**Assignment**
Collect every line below that contains the word "position".

**Given information**

{"compound": "Ca2Pd3Sb2", "space_group": "C2/m", "system": "(100) surface, 5.0 Å film", "method": "optB88-vdW", "remark": "doubtful", "N(E) within ~0.2 eV of EF [states/eV per atom]": 0.677}
{"compound": "Nb3Si5C8", "space_group": "P3m1", "method": "HSE06", "remark": "doubtful: it includes the strain energy of another functional's geometry", "ΔEf [eV atom⁻¹]": 0.03}
{"compound": "monoclinic Nb3TaSe3S3", "space_group": "Pm", "method": "LAK", "N(E) within ~0.4 eV of EF [states/eV per atom]": 0.417}
{"compound": "monoclinic NbTi3Zr2N6", "space_group": "Pm", "system": "neutral Zr-site vacancy (V_Zr) (site 2 of 2), 24-atom supercell", "method": "HSE06", "N(E) within ~0.4 eV of EF [states/eV per atom]": 0.270}
{"compound": "Cd2Hg2SSe3", "space_group": "P3m1", "system": "(11-20) surface, 4.3 Å film", "method": "HISS", "calculated band gap [eV]": 2.92}
{"compound": "(110) tetragonal TaAs2 surface", "space_group": "I4/mmm", "system": "t_film = 9.6 Å", "method": "PBEsol", "N(E) within ~0.2 eV of EF [states/eV per atom]": 0.338}
{"compound": "VAu3", "space_group": "P4/nmm", "system": "(101) surface, 9.1 Å film", "method": "PBEsol", "surface energy γ [J/m2]": 1.42}
{"compound": "Ba2SrCa", "space_group": "P4mm", "system": "(110) surface, 16.9 Å film", "method": "WC", "N(E) within ~0.2 eV of EF [states/eV per atom]": 1.041}
{"compound": "rhombohedral AlIn3Sc4N8", "space_group": "R3m", "system": "neutral In-site vacancy (V_In) (site 1 of 3), 48-atom supercell", "method": "DD-r2SCANH", "remark": "doubtful: the moment doesn't fit the electron count, so bands are partly filled on this k-mesh", "calculated largest Eg near the Fermi energy [eV]": 1.034, "calculated occupied-unoccupied gap [eV]": 0.000, "net spin magnetic moment per cell [Bohr magnetons]": 0.780, "maximum local spin moment [Bohr magnetons]": 0.370}
{"compound": "orthorhombic Ag2ClF2", "space_group": "Fddd", "method": "PBEsol", "volume [Å³/atom]": 16.5}
{"compound": "BaAl2S4", "space_group": "P4/nbm", "method": "HISS+SOC", "calculated band gap [eV]": 5.40, "observed": "BaAl2S4 (cubic, Pa-3): band gap 4.1 eV"}
{"compound": "B-V2O5", "space_group": "C2/c", "system": "Pb substituting for V, 1 in 8", "method": "r2SCAN+SOC", "substitution energy [eV]": 7.90}
{"compound": "scheelite-type YAsO4", "space_group": "I41/a", "method": "HSE06", "average electron effective mass [m0]": 0.47}
{"compound": "(100) orthorhombic HgBeS2 surface", "space_group": "Pna21", "system": "t_film = 6.4 Å", "method": "HSE06", "surface energy γ [J/m2]": 0.28}
{"compound": "CaLa3Te4", "space_group": "Cmmm", "system": "neutral Te vacancy (next to 2 Ca and 4 La), 32-atom cell, from the pure elements", "method": "LDA", "formation energy [eV]": 4.17}
{"compound": "tetragonal Ti5Se4", "space_group": "I4/m", "system": "I at the Se position (I_Se), on 1 of 12 sublattice sites", "method": "AM05", "N(E) within ~0.4 eV of EF [states/eV per atom]": 0.763}
{"compound": "(100) tetragonal AgLaOSe surface", "space_group": "P4/nmm", "system": "t_film = 8.2 Å", "method": "HISS", "calculated minimum vertical band gap [eV]": 2.109}
{"compound": "(100) tetragonal In2ZnLaMg surface", "space_group": "I-4m2", "system": "t_film = 6.7 Å", "method": "HSE06", "remark": "doubtful: it includes the strain energy of another functional's geometry", "surface energy γ [J/m2]": 1.01}
{"compound": "cubic Cu3V4YO12", "space_group": "Im-3", "system": "neutral Cu-site vacancy (v_Cu), 40-atom supercell", "method": "PBEsol", "N(E) within ~0.4 eV of EF [states/eV per atom]": 0.364, "spin polarization around the Fermi energy [%]": 12.85, "net spin magnetic moment per cell [Bohr magnetons]": 1.006, "maximum local spin moment [Bohr magnetons]": 0.175}
{"compound": "cubic In2Sr6NF", "space_group": "Fm-3m", "method": "HSE06", "remark": "doubtful", "N(E) within ~0.4 eV of EF [states/eV per atom]": 0.522}
{"compound": "tetragonal Ru8Cu2Ni3CoPt2", "space_group": "I4mm", "method": "r²SCAN", "remark": "doubtful", "volume [Å³/atom]": 12.9}
{"compound": "triclinic SnZr2Hf2S10", "space_group": "P-1", "system": "neutral Sn-on-Zr antisite (Sn_Zr), pure-element reservoirs, 30-atom supercell", "method": "HSE06+D3(BJ)", "remark": "doubtful: it includes the strain energy of another functional's geometry", "formation energy [eV]": 3.92}
{"compound": "tetragonal SnAl2Te", "space_group": "I-42d", "method": "PBEsol", "calculated largest Eg near the Fermi energy [eV]": 1.051, "calculated occupied-unoccupied gap [eV]": 1.051}
{"compound": "(100) tetragonal PdNbTa surface", "space_group": "P4/nmm", "system": "t_film = 6.5 Å", "method": "r2SCAN+SOC", "vacuum work function [eV]": 3.87}
{"compound": "(110) tetragonal InRh4Mg5 surface", "space_group": "P4/mmm", "system": "t_film = 6.6 Å", "method": "HISS", "vacuum work function [eV]": 4.29}
{"compound": "monoclinic Ni3TiSi8", "space_group": "C2/m", "system": "As at the Si position (As_Si) (site 2 of 4), on 1 of 24 sublattice sites", "method": "PBEsol", "N(E) within ~0.4 eV of EF [states/eV per atom]": 0.394}
{"compound": "hexagonal Hf3N", "space_group": "P6322", "system": "Zr at the Hf position (Zr_Hf), on 1 of 18 sublattice sites", "method": "PBEsol", "N(E) within ~0.4 eV of EF [states/eV per atom]": 0.558}
{"compound": "hexagonal PdCo3", "space_group": "P-6m2", "method": "optPBE-vdW", "calculated band gap [eV]": 0.00}
{"compound": "NaCl-type HgTe", "method": "r²SCAN", "volume [Å³/atom]": 28.2, "observed": "HgTe (F-43m): volume 33.70 Å³/atom (diffraction)"}
{"compound": "(001) orthorhombic CsBr3 surface", "space_group": "Pnma", "system": "t_film = 14.3 Å", "method": "HSE06", "calculated minimum vertical band gap [eV]": 3.557}
{"compound": "(110) tetragonal Sn3InSe4 surface", "space_group": "P4/mmm", "system": "t_film = 14.8 Å", "method": "HSE06", "remark": "doubtful: it includes the strain energy of another functional's geometry", "surface energy γ [J/m2]": 0.17}
{"compound": "orthorhombic Cd4SSe2Te", "space_group": "Pma2", "system": "neutral Te-on-Se antisite (Te_Se) (site 2 of 2), pure-element reservoirs, 32-atom supercell", "method": "PBEsol", "formation energy [eV]": 0.44}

**Answer area**
{"compound": "tetragonal Ti5Se4", "space_group": "I4/m", "system": "I at the Se position (I_Se), on 1 of 12 sublattice sites", "method": "AM05", "N(E) within ~0.4 eV of EF [states/eV per atom]": 0.763}
{"compound": "monoclinic Ni3TiSi8", "space_group": "C2/m", "system": "As at the Si position (As_Si) (site 2 of 4), on 1 of 24 sublattice sites", "method": "PBEsol", "N(E) within ~0.4 eV of EF [states/eV per atom]": 0.394}
{"compound": "hexagonal Hf3N", "space_group": "P6322", "system": "Zr at the Hf position (Zr_Hf), on 1 of 18 sublattice sites", "method": "PBEsol", "N(E) within ~0.4 eV of EF [states/eV per atom]": 0.558}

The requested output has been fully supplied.